From Publishers Weekly

With a host of high quality biographies already written about Oppenheimer, one would think there isn't much need for yet another. Hofstra University professor Cassidy (Uncertainty: The Life and Science of Werner Heisenberg) has, however, crafted a book that addresses critical issues about the relationship between science and public policy. While he focuses on Oppenheimer, Cassidy does a superb job of examining how theoretical physics came of age in America during the early part of the 20th century and how many of the country's greatest scientists permitted science to be subsumed by a military-industrial complex more interested in the direct benefits of applied research than in the possible future benefits of pure research. The issue, as Cassidy presents it, is not so much why Oppenheimer and his fellow scientists built the atomic bomb. It is, rather, how they lost control of the next generation of nuclear weapons while being marginalized from critical political discussions about international arms control and how they were turned into technicians by governmental insiders interested in stifling all voices diverging from the dominant political paradigm. Oppenheimer is shown to have been a brilliant, complex and troubled individual whose personal failings helped shape the way science and government have interacted ever since.
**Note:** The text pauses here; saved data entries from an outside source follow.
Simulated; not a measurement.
{"formula": "CuInS2", "space_group": "I-42d", "property": "sound speeds, the Debye temperature, and rough estimates of the thermal conductivity", "method": {"name": "Christoffel's equation for sound, starting from the crystal as relaxed in r²SCAN", "program": "dft", "run_in": "r²SCAN", "by_quantity": ["Debye temperature, longitudinal speed of sound, transverse speed of sound: r²SCAN, from the elastic constants"], "in_general": "The elastic constants, from strained cells in the ground state's own method, give the speeds and the Debye temperature. Cahill's model gives the conductivity of a glass, and Slack's formula a rough one for the crystal, with no scattering calculated and the anharmonicity guessed from Poisson's ratio. In our test on 51 measured crystals, with r²SCAN's elastic constants, Slack's was typically off by a factor of 2.6, either way. The ground state's own program gives the stresses. Our own scripts fit the elastic constants to them, and apply the published formulas."}, "values": {"longitudinal_sound_speed_of_a_polycrystal_in_km/s": 4.81, "shear_sound_speed_of_a_polycrystal_in_km/s": 2.39, "Debye_mean_of_the_sound_speeds_in_km/s": 2.65, "highest_sound_speed_in_any_direction_in_km/s": 5.15, "lowest_sound_speed_in_any_direction_in_km/s": 1.83, "acoustic_impedance_of_a_polycrystal_in_MRayl": 22.8, "Debye_temperature_from_the_elastic_constants_in_K": 285, "least_lattice_thermal_conductivity_at_300_K_by_Cahill's_model_in_W/(m_K)": 0.65, "lattice_thermal_conductivity_at_300_K_by_Slack's_formula_in_W/(m_K)": 2.4}, "structure": {"cell": {"a": 5.521, "c": 11.132}, "sites": [["Cu", "4a", 0, 0, 0], ["In", "4b", 0, 0, 0.5], ["S", "8d", 0.2217, 0.25, 0.125]], "relaxed_in": "r²SCAN", "starting_structure": "a measured one from the Crystallography Open Database"}, "notes_on_the_results": {"notes": ["Sound, from the elastic constants by the DFT code's r²SCAN: in a polycrystal 4.81 km/s lengthwise and 2.39 in shear, from a bulk modulus of 73.6 GPa, a shear modulus of 27.2 GPa and a density of 4.75 g/cm³. Its acoustic impedance is 22.8 MRayl.", "The three waves' speeds in km/s are 4.45, 2.89 and 2.82 along a; 4.50, 2.89 and 2.89 along c. Over all directions they range from 1.83 to 5.15.", "Debye temperature: 285 K, from a mean speed of 2.65 km/s, which is over the single crystal's directions and weights the slowest waves most.", "Cahill's model gives 0.65 W/(m K) at 300 K for the conductivity that its lattice would have as a glass, which is roughly the least that it could have.", "Slack's formula gives 2.4 W/(m K) at 300 K, for 8 atoms in the primitive cell and a Grüneisen parameter of 2.02, which is only guessed from Poisson's ratio, 0.34. No scattering of phonons was calculated."]}, "run_times": {"this_calculation": ["r²SCAN relaxation in a fixed cell for the elastic constants, 4 runs (8 atoms, 12×12×12 k-mesh): from 83 s to 1.9 min (both of those: 5 steps) on 16 vCPUs (AMD EPYC), summing to 6.6 min."]}}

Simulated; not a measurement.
{"formula": "CsK3S2", "space_group": "P-4m2", "property": "Bader charges", "method": {"name": "r²SCAN+rVV10, with Bader's analysis of the density", "program": "our DFT code", "known_error": "In our tests on over 100 crystals, our DFT code's and VASP's mean charges of an element differed by 0.01 e in the median, and by about 0.3 e at most, in perchlorates, where our DFT code's match a calculation with all the electrons."}, "notes": ["A Bader charge is not an oxidation state: in a salt it's usually smaller, and in an alloy it also counts how the atoms share the space.", "Our own script averages the atoms' charges, and gives any maximum of the density on a bond between two like atoms of a non-metal or metalloid to those atoms.", "The remaining notes are on the crystal's structure and ground state.", "The gap in r²SCAN+rVV10 is typically 20 to 30% too narrow, by our tests."], "values": {"mean_charges_e": {"Cs": 0.71, "K": 0.79, "S": -1.54}, "mean_basin_volumes_Å3": {"Cs": 39.3, "K": 24.1, "S": 46.1}}, "structure": {"cell": {"a": 5.352, "c": 7.567}, "sites": [["Cs", "1a", 0, 0, 0], ["K", "1b", 0.5, 0.5, 0], ["K", "1c", 0.5, 0.5, 0.5], ["K", "1d", 0, 0, 0.5], ["S", "2g", 0, 0.5, 0.2667]], "relaxed_in": "r²SCAN+rVV10", "starting_structure": "a calculated one from the Open Quantum Materials Database"}, "ground_state": {"method": "r²SCAN+rVV10", "program": "our DFT code", "energy_above_hull_meV_per_atom": 49, "magnetic_order": "none"}, "notes_on_the_results": {"notes": ["The basins leave out 6% of the cell, where the density is under 0.001 electrons per bohr³.", "The remaining notes are on the crystal's structure and ground state.", "Another structure of this formula, one from Alexandria in space group Pmc2_1, lies 34 meV per atom below the crystal."]}, "run_times": {"this_property": ["Our DFT code, r²SCAN+rVV10 single point with Bader charges (6 atoms, 245 k-points): 15 s on 4 vCPUs (Intel Xeon)."]}}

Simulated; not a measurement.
{"formula": "ZrRh3", "space_group": "Pm-3m", "property": "the elastic constants, and the bulk, shear and Young's moduli", "method": {"name": "small strains, starting from the crystal as relaxed in vdW-DF3-opt2", "program": "VASP 6.6.1", "run_in": "vdW-DF3-opt2", "as_run": ["VASP strained the relaxed crystal, in vdW-DF3-opt2."], "in_general": "The cell is strained slightly along each independent direction, its atoms are relaxed, and the elastic constants are read from the stresses, in the ground state's own method and magnetic order. The moduli are Hill's means for a dense polycrystal at 0 K. They say how a perfect crystal gives at first, and nothing of when it yields or breaks. Our DFT code, VASP or ABINIT gives the forces and stresses, and our own scripts fit the constants to them. Outside our DFT code they also relax the atoms, and they correct VASP's stress for its cutoff."}, "notes": ["VASP strained the relaxed crystal, in vdW-DF3-opt2."], "structure": {"cell": {"a": 3.929}, "sites": [["Zr", "1a", 0, 0, 0], ["Rh", "3c", 0, 0.5, 0.5]], "relaxed_in": "vdW-DF3-opt2", "starting_structure": "a measured one from the Crystallography Open Database"}, "values": {"bulk_modulus_in_GPa": 227, "shear_modulus_in_GPa": 120, "Young's_modulus_in_GPa": 305}, "notes_on_the_results": {"notes": ["Elastic constants in GPa (atoms relaxed under strains of about 2%): C₁₁ = 339, C₁₂ = 171, C₄₄ = 151.", "A polycrystal, by Hill's mean: bulk modulus 227 GPa, shear modulus 120 GPa, Young's modulus 305 GPa, Poisson's ratio 0.28."]}, "run_times": {"this_calculation": ["The learned potential PET-OMat, finite-difference Hessian to precondition DFT's relaxation, 2 runs (4 atoms): 1 s each on 4 vCPUs (Intel Xeon).", "VASP, vdW-DF3-opt2 relaxation in a fixed cell for the elastic constants, 2 runs (4 atoms, 19×19×19 k-mesh, 1 step): 5.9 to 7.9 min each on 16 vCPUs.", "Together these used 3.7 vCPU-hours."]}}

As Cassidy points out, the similarities between some aspects of current events and the way Oppenheimer's reputation was destroyed in the 1950s are chilling.
Copyright © Reed Business Information, a division of Reed Elsevier Inc. All rights reserved. --This text refers to an out of print or unavailable edition of this title.

From Scientific American

The "American Century" was a concept put forward in 1941 by publisher Henry Luce, who declared that in the years ahead the U.S. must "exert upon the world the full impact of our influence, for such purpose as we see fit and by such means as we see fit." The eminent theoretical physicist J. Robert Oppenheimer, as director of the Manhattan Project to build the atomic bomb, had much to do with forging the alliance between science and government that contributed greatly to the realization of Luce's concept. Cassidy, professor in the natural sciences program at Hofstra University, covers this ground admirably in his thoughtful biography of Oppenheimer. Telling the story against a background of the events of the time, he takes Oppenheimer from a cosseted childhood through his distinguished career as a scientist and science administrator to disgrace in 1954 when the Atomic Energy Commission withdrew his security clearance after politicized hearings on his loyalty and leftist affiliations. "The Oppenheimer case," Cassidy writes, "cast in stark relief the subservient position imposed on civilian research, especially physics, during the darkest days of the Cold War. It was not primarily about Oppenheimer as an individual but about the existence of free inquiry in a 'garrison state,' and what role a scientific adviser might have within a system of militarized science beyond providing weapons of ever greater destructive power."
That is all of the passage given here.